Instructions to follow => Reproduce the material that follows, please, but only from its first line to the line containing "Simulated; not a measurement.", inclusive.

BEGIN Source data

s⁻¹. On Mo(110) the top is that of squeezing in between the inhibitors, and is no saddle, so the rate is rough. On Si₃N₄ the precursor is taken up by reacting (N–H* + MoCl₅ → N–MoCl₄* + HCl), at about 10^4 s⁻¹. On Si₃N₄ that uptake is an empty site's, but most sites hold the whole molecule, and so react at about 10^2 s⁻¹. Its calculated uptake is within tenfold on the two by r²SCAN+rVV10, but at least tenfold faster on Si₃N₄ by rev-vdW-DF2, but left undecided between the two by optB88-vdW. It's over 1 s⁻¹ on both by r²SCAN+rVV10.", "with one molecule missing from each such layer": "By r²SCAN+rVV10, on Mo(110) the precursor binds by 3.7 eV and stays, and is assumed to be taken up at every collision, which is an upper limit, as any barrier on its way in is left out. On Mo(110) the inhibitors move aside by up to 1.7 Å, with no barrier calculated for that, so the layer may block more than this. On Si₃N₄ the precursor is taken up by reacting (N–H* + MoCl₅ → N–MoCl₄* + HCl), at about 10^4 s⁻¹. On Si₃N₄ that uptake is an empty site's, but most sites hold the whole molecule, and so react at about 10^2 s⁻¹. Its calculated uptake is within tenfold on the two by all 3 methods. It's over 1 s⁻¹ on both by all 3 methods."}}, "run_times": {"about": "Measured hours of all the calculations that this pair draws on, most of which other records share. A card is a GPU.", "programs": ["dft", "dft", "PET-MAD-S 1.6.0", "simple-dftd3 1.7"], "r²SCAN+rVV10": {"core_hours": 1373.68, "card_hours": 0.51}, "rev-vdW-DF2": {"core_hours": 167.45}, "optB88-vdW": {"core_hours": 169.21}, "HSE06-D3(BJ)": {"core_hours": 0.22, "card_hours": 0.12}, "ωB97M-V": {"core_hours": 0.63, "card_hours": 0.12}, "searches, and other runs": {"core_hours": 375.46, "card_hours": 0.23}}}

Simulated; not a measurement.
{"film": "amorphous In–Ga–Zn oxide (In:Ga:Zn = 1:2:1)", "defect": "a proton", "series": "Protons in whole cells of amorphous In–Ga–Zn oxides, from film to film", "method": "Plane-wave PAW DFT in our DFT code, at the one k-point (¼, ¼, ¼) and at the film's own fixed lattice. r²SCAN found the structures, with the middle of a smooth cutoff at 330 eV in the searches and then at 540 eV. HSE06, DD-PBE0 and HISS are single points at those structures, at 510 eV. DD-PBE0 has 1/ε∞ = 0.287 of exact exchange, by the film's calculated ε∞, and HISS is a double range-separated hybrid. An even number of electrons was relaxed without spin, and then tested for a lower magnetic state in r²SCAN, but not in the hybrids. \"HSE06, relaxed\" has each structure converged again in HSE06. The search alone was at the k-point (½, ½, ½). A site is named by the metals about its O in the perfect film. The proton was relaxed from three starts on every O, and from more on the lower ones, with no anneal of the film. The hydride was relaxed in holes throughout the cell, and again about the lowest. A minimum or a hop wasn't kept if its atoms that move over 0.5 Å are 20 or more, and form a chain across the cell, and so join their own images. A glass can relax for good when it's disturbed. So at low or limiting minima the defect was undone and the film relaxed, and any gain of over 0.05 eV was added back there, and at each minimum that is nearer to that film than to the first. That test can miss a gain, so a low site may still owe some of its depth to one. It can also find a gain that a form hadn't taken, which puts that form too high. At −1, H was also searched throughout the cell as a hydroxyl beside two electrons that metals trap, mostly by drawing two metals together as the O between them made way. That search was at (¼, ¼, ¼), and passed over any form whose undoing left the glass itself lower. Each such form has its own correction for images. It had no hops, so how fast it arises is unknown. Hops between those minima were then tried in rounds, the likeliest to carry the flow first, by nudged elastic bands or from guessed saddles, and each saddle was converged and relaxed down both sides. It gets the lesser of their gains, and lies no lower than either. A converged elastic band also joins its own ends, at its top, and a low one that failed to was run longer, with twice the images. The long-range barrier is the top of the lowest way that was found from a site to its own periodic image, over the cell's lowest site, without the zero-point energy. The diffusivity D is that of one defect in equilibrium on the whole periodic network, as the mean of three axes. The search aims at the lowest way in any direction, so D is often that of one channel, which repeats from cell to cell. Rates are from harmonic transition-state theory with quantum modes, times Skodje and Truhlar's tunnelling factor for a parabolic barrier. A prefactor is the rate over exp(−barrier/kT), so it includes the zero-point energy, which the barrier leaves out. Every method's rate has r²SCAN's prefactor, in which any other mode within 15 cm⁻¹ of zero counts as 15. The modes are the whole cell's, at the search's settings. A site's share of the time includes its vibrations' free energy, and a rate from the lowest site counts only for that site's share. Only the sites and saddles that matter most were converged at 540 eV, and have their own hybrids and modes. The rest keep the search's energies, moved as those moved on average, though a hybrid can reorder them by a few tenths of an eV. A missed hop would make D too low, and a missed deeper site too high. A real film also has rarer and deeper sites than one cell, and other defects that trap, so fewer defects should move more slowly there. A formation energy has the Fermi level at the same method's conduction edge, with the atoms at rest, counts O from ½O₂ and H from ½H₂, and has Kumagai and Oba's correction for a charge's images, as the mean over the cell's converged structures at that charge. The level is the Fermi level at which the lowest forms that were found at the two charges tie, wherever they lie in the cell. It's counted from that edge, so one in the gap is negative. D at the edge is for the Fermi level at the conduction edge, if the proton freely becomes the cell's lowest hydride or, where that was searched, its lowest hydroxyl beside two trapped electrons, which are assumed not to move. It counts H's own three modes in each. A hydride can in fact hop, which may raise it by several decades where the (+1/−1) level is in the gap, while a lower form at −1 would lower it. In, Ga and Zn count as bonded to O within 2.65, 2.35 and 2.5 Å, and to H within 2.45, 2.2 and 2.25. A bond to O is broken or made if it passes that by 0.15 Å on both sides.", "film's_making": "The film is modelled by 8 cubic, periodic and stoichiometric cells of 171 atoms, with no surface and no hydrogen of their own. A learned potential cooled each from a melt, at 10 K/ps from 1,900 to 700 K, at no pressure. r²SCAN relaxed the cells to zero pressure, though a cube keeps a shear stress of about 1 GPa, and aged them: it put a vacancy (neutral, and +2) or a proton at each O, or a hydride beside each metal atom, relaxed, undid that and relaxed again, and kept any form that was over 0.04 eV lower with no O–O or metal–metal bond. A wider search can still find lower ones. A sputtered or ALD film isn't made so, and its structure may differ.", "known_errors": "In six cells of different compositions, r²SCAN's search went on with more starts at every O and about 70% more hops. That moved the barrier by at most 0.04 eV (3%), and D at 300 °C by at most 0.4 of a decade. An anneal by a learned potential, of 32 ps at up to 900 K, then led to a deeper site in two, by 0.12 and 0.18 eV (9 and 15% of the barrier, and about a decade in D), or in all six, by up to 0.5, if changes that span the cell count. In 14 cells the lowest site and the two weightiest saddles were converged again in a cell eight times as large, in r²SCAN at the lower cutoff and with no new search. The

END Source data

Written solution =>
s⁻¹. On Mo(110) the top is that of squeezing in between the inhibitors, and is no saddle, so the rate is rough. On Si₃N₄ the precursor is taken up by reacting (N–H* + MoCl₅ → N–MoCl₄* + HCl), at about 10^4 s⁻¹. On Si₃N₄ that uptake is an empty site's, but most sites hold the whole molecule, and so react at about 10^2 s⁻¹. Its calculated uptake is within tenfold on the two by r²SCAN+rVV10, but at least tenfold faster on Si₃N₄ by rev-vdW-DF2, but left undecided between the two by optB88-vdW. It's over 1 s⁻¹ on both by r²SCAN+rVV10.", "with one molecule missing from each such layer": "By r²SCAN+rVV10, on Mo(110) the precursor binds by 3.7 eV and stays, and is assumed to be taken up at every collision, which is an upper limit, as any barrier on its way in is left out. On Mo(110) the inhibitors move aside by up to 1.7 Å, with no barrier calculated for that, so the layer may block more than this. On Si₃N₄ the precursor is taken up by reacting (N–H* + MoCl₅ → N–MoCl₄* + HCl), at about 10^4 s⁻¹. On Si₃N₄ that uptake is an empty site's, but most sites hold the whole molecule, and so react at about 10^2 s⁻¹. Its calculated uptake is within tenfold on the two by all 3 methods. It's over 1 s⁻¹ on both by all 3 methods."}}, "run_times": {"about": "Measured hours of all the calculations that this pair draws on, most of which other records share. A card is a GPU.", "programs": ["dft", "dft", "PET-MAD-S 1.6.0", "simple-dftd3 1.7"], "r²SCAN+rVV10": {"core_hours": 1373.68, "card_hours": 0.51}, "rev-vdW-DF2": {"core_hours": 167.45}, "optB88-vdW": {"core_hours": 169.21}, "HSE06-D3(BJ)": {"core_hours": 0.22, "card_hours": 0.12}, "ωB97M-V": {"core_hours": 0.63, "card_hours": 0.12}, "searches, and other runs": {"core_hours": 375.46, "card_hours": 0.23}}}

Simulated; not a measurement.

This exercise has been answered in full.